## Exercise goal
Reproduce exactly, and only, the lines below from the one containing "AlBNAs; P-6m2; -;" through the one containing "V2FeO6; -; sheet;".

==== Provided records

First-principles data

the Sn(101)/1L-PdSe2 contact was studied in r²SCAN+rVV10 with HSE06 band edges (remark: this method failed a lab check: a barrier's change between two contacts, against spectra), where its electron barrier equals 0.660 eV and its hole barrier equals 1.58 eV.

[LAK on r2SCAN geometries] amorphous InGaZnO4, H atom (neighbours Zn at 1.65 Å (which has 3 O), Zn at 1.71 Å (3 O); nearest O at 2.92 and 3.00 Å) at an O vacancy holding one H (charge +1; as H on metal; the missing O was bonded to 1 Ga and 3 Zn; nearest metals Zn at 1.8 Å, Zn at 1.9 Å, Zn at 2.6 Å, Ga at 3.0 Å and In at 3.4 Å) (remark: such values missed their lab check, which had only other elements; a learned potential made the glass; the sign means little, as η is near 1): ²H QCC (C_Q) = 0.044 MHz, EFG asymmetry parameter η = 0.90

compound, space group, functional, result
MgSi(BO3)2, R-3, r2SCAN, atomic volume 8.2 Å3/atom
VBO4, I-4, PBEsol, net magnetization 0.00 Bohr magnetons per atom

========
==== Provided records

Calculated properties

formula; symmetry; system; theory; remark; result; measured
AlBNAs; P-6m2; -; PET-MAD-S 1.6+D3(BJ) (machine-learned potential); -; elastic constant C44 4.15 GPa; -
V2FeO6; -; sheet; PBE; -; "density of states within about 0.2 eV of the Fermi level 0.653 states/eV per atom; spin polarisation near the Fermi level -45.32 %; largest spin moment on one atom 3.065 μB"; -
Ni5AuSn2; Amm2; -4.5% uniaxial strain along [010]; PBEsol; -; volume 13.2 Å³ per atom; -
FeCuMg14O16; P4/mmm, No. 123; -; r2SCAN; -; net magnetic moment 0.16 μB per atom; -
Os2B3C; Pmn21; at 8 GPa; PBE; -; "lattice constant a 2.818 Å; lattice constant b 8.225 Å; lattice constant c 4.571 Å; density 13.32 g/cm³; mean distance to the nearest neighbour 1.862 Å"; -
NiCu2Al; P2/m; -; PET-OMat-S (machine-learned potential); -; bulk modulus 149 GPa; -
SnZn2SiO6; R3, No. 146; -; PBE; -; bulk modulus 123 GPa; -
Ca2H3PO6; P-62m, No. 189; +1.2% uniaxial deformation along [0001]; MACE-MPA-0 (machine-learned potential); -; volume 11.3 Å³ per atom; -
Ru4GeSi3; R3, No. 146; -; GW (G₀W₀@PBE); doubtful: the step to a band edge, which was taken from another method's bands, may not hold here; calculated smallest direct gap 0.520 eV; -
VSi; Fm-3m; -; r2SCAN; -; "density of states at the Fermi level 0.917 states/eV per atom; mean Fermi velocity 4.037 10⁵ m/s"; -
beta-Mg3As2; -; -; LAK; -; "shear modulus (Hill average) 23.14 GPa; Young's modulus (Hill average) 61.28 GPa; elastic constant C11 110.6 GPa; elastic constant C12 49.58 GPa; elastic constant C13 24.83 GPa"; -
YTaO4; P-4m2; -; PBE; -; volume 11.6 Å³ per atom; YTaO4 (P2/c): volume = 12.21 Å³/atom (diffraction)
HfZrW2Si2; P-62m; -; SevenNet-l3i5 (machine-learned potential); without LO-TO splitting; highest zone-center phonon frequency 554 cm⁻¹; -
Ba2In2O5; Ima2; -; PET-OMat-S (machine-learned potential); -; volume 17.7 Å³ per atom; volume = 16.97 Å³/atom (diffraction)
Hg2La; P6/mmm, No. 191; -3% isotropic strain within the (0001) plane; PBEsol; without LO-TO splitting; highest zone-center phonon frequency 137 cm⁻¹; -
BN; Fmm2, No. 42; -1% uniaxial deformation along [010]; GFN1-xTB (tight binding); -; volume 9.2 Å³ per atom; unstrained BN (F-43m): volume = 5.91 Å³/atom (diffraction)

========

## Exercise output
AlBNAs; P-6m2; -; PET-MAD-S 1.6+D3(BJ) (machine-learned potential); -; elastic constant C44 4.15 GPa; -
V2FeO6; -; sheet; PBE; -; "density of states within about 0.2 eV of the Fermi level 0.653 states/eV per atom; spin polarisation near the Fermi level -45.32 %; largest spin moment on one atom 3.065 μB"; -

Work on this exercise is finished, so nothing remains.